In 1861 Christmas Day was intensely cold, with snow feet deep in the town. Local solicitor Henry Miller distributed a large quantity of beef to 200 of Frome’s poor and treated the inmates of the workhouse to beef and plum pudding. Factory owner George Sheppard followed this up with tea, cake, snuff, tobacco and beer. Messers Cockey, the iron founders, treated 160 of their workers to supper and the scholars at Rook Lane Sunday School were treated to tea and cake.

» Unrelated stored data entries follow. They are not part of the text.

Relaxed structures: Ga5As3Sb2

One point defect at a time was put into Ga5As3Sb2: As vacancy (site 1 of 3); Ga-on-Sb antisite (site 2 of 2). The perfect cell has 30 atoms. Its lattice was held, and the atoms relaxed.

Ga5As3Sb2 (Cm), relaxed in r2SCAN (VASP):
{"group": "Cm", "cell": {"a": 13.709, "b": 4.144, "c": 10.147, "beta": 119.52}, "sites": [["As", "2a", 0.2055, 0, 0.5619], ["As", "2a", 0.2937, 0.5, 0.9375], ["As", "2a", 0.4987, 0.5, 0.7502], ["Ga", "2a", 0.1139, 0.5, 0.418], ["Ga", "2a", 0.1957, 0, 0.7991], ["Ga", "2a", 0.3016, 0.5, 0.1843], ["Ga", "2a", 0.4005, 0, 0.6119], ["Ga", "2a", 0.4888, 0.5, 0.9862], ["Sb", "2a", 0.0983, 0.5, 0.1479], ["Sb", "2a", 0.4034, 0, 0.3529]]}

A neutral As vacancy (site 1 of 3) in Ga5As3Sb2 (Cm), 30-atom cell, relaxed in r2SCAN (VASP):
29
Lattice="-6.8544 -6.2161 0.0058 -6.8544 6.2161 0.0058 4.9925 0 -8.8334" pbc="T T T"
Sb -1.214 -4.188 -7.491
Sb -1.214 0.044 -7.491
Sb -1.264 4.144 -7.526
Ga 1.415 0.047 -7.19
Ga -5.439 2.025 -7.184
Ga -5.493 -2.072 -7.147
Sb -5.003 4.144 -5.72
Sb -4.767 -4.094 -5.641
Sb -4.767 -0.05 -5.641
Ga -2.424 4.144 -5.147
Ga -2.126 -4.007 -4.966
Ga -2.126 -0.137 -4.966
As -8.668 -0.029 -3.874
As -1.814 2.101 -3.879
Ga -6.96 4.144 -3.839
Ga -6.241 -4.17 -3.42
Ga -6.241 0.026 -3.42
As 1.125 -0.122 -2.347
As -5.73 2.194 -2.341
As -5.659 -2.072 -2.184
Ga -3.239 2.149 -1.854
Ga -10.093 -0.077 -1.848
Ga -3.379 -2.072 -1.37
As -2.499 0.071 -0.584
As -9.354 2.001 -0.578
As -9.38 -2.072 -0.517
Ga -0.042 -0.012 -0.192
Ga -6.897 2.084 -0.186
Ga -6.925 -2.072 -0.046

A neutral As vacancy (site 1 of 3) in Ga5As3Sb2 (Cm), 30-atom cell, relaxed in PBE (VASP):
29
Lattice="-6.9494 -6.3031 0.0051 -6.9494 6.3031 0.0051 5.0608 0 -8.9553" pbc="T T T"
Sb -1.236 -4.245 -7.594
Sb -1.236 0.043 -7.594
Sb -1.284 4.202 -7.632
Ga 1.429 0.044 -7.287
Ga -5.52 2.057 -7.282
Ga -5.575 -2.101 -7.242
Sb -5.071 4.202 -5.799
Sb -4.838 -4.153 -5.725
Sb -4.838 -0.049 -5.725
Ga -2.458 4.202 -5.221
Ga -2.163 -4.052 -5.036
Ga -2.163 -0.15 -5.036
As -8.79 -0.025 -3.933
As -1.84 2.126 -3.939
Ga -7.048 4.202 -3.887
Ga -6.326 -4.231 -3.473
Ga -6.326 0.029 -3.473
As 1.144 -0.127 -2.385
As -5.806 2.228 -2.38
As -5.742 -2.101 -2.218
Ga -10.229 -0.08 -1.874
Ga -3.28 2.181 -1.879
Ga -3.429 -2.101 -1.381
As -2.531 0.075 -0.583
As -9.481 2.026 -0.578
As -9.509 -2.101 -0.52
Ga -0.037 -0.012 -0.196
Ga -6.986 2.113 -0.191
Ga -7.014 -2.101 -0.046

A neutral Ga-on-Sb antisite (site 2 of 2) in Ga5As3Sb2 (Cm), 30-atom cell, relaxed in r2SCAN (VASP):
30
Lattice="-6.8544 -6.2161 0.0058 -6.8544 6.2161 0.0058 4.9925 0 -8.8334" pbc="T T T"
Ga -1.243 -4.144 -7.471
Sb -1.257 -0.058 -7.526
Sb -1.257 4.202 -7.526
Ga -5.499 -2.068 -7.195
Ga 1.355 -0.004 -7.201
Ga -5.662 2.072 -7.214
Sb -4.899 -4.144 -5.723
Sb -4.953 0.026 -5.717
Sb -4.953 4.118 -5.717
Ga -2.27 -4.144 -5.251
Ga -2.375 -0.003 -5.126
Ga -2.375 4.147 -5.126
As -1.863 -2.089 -3.873
As -8.718 0.017 -3.867
As -1.843 2.072 -3.867
Ga -6.252 -4.144 -3.439
Ga -6.29 -0.014 -3.422
Ga -6.29 4.158 -3.422
As -5.626 -2.083 -2.188
As 1.229 0.011 -2.194
As -5.639 2.072 -2.203
Ga -3.167 -2.085 -1.77
Ga -10.021 0.013 -1.764
Ga -3.18 2.072 -1.763
As -2.511 0.001 -0.55
As -9.366 -2.073 -0.545
As -9.387 2.072 -0.513
Ga -6.931 -6.038 -0.087
Ga -6.931 -2.25 -0.087
Ga -6.95 2.072 -0.113

A neutral Ga-on-Sb antisite (site 2 of 2) in Ga5As3Sb2 (Cm), 30-atom cell, relaxed in PBE (VASP):
30
Lattice="-6.9494 -6.3031 0.0051 -6.9494 6.3031 0.0051 5.0608 0 -8.9553" pbc="T T T"
Ga -1.264 -4.202 -7.579
Sb -1.276 -0.057 -7.632
Sb -1.276 4.259 -7.632
Ga -5.581 -2.099 -7.289
Ga 1.368 -0.002 -7.294
Ga -5.737 2.101 -7.31
Sb -4.965 -4.202 -5.802
Sb -5.022 0.026 -5.799
Sb -5.022 4.176 -5.799
Ga -2.301 -4.202 -5.32
Ga -2.409 -0.001 -5.203
Ga -2.409 4.203 -5.203
As -1.889 -2.116 -3.93
As -8.839 0.015 -3.925
As -1.87 2.101 -3.923
Ga -6.338 -4.202 -3.487
Ga -6.376 -0.016 -3.473
Ga -6.376 4.218 -3.473
As -5.704 -2.112 -2.22
As 1.245 0.011 -2.225
As -5.717 2.101 -2.236
Ga -3.21 -2.112 -1.794
Ga -10.16 0.011 -1.789
Ga -3.223 2.101 -1.786
As -2.547 0 -0.554
As -9.497 -2.101 -0.548
As -9.518 2.101 -0.52
Ga -7.027 -6.127 -0.086
Ga -7.027 -2.277 -0.086
Ga -7.045 2.101 -0.114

The tradition was continued annually and in 1866 the Sheppards organised a large party of the better off to visit the workhouse and distribute presents to every inmate, along with the traditional Christmas fare of roast beef and plum pudding. The Baily family of brewers supplied quantities of strong beer. Some years later in 1886, a ‘Christmas Entertainment’ took place at the Mechanics Hall where carols were sung by upwards of 60 voices and a collection taken up, the proceeds were used to distribute coals, bread and beef to the poor.
In 1905 the YMCA hosted a substantial dinner for “30 of the most needy men in Frome” paid for by public subscription and followed by ‘miscellaneous entertainment’, and in 1913 Frome printers Butler & Tanner refunded all 51 weekly sums that its 400 workers had paid in as their insurance contributions.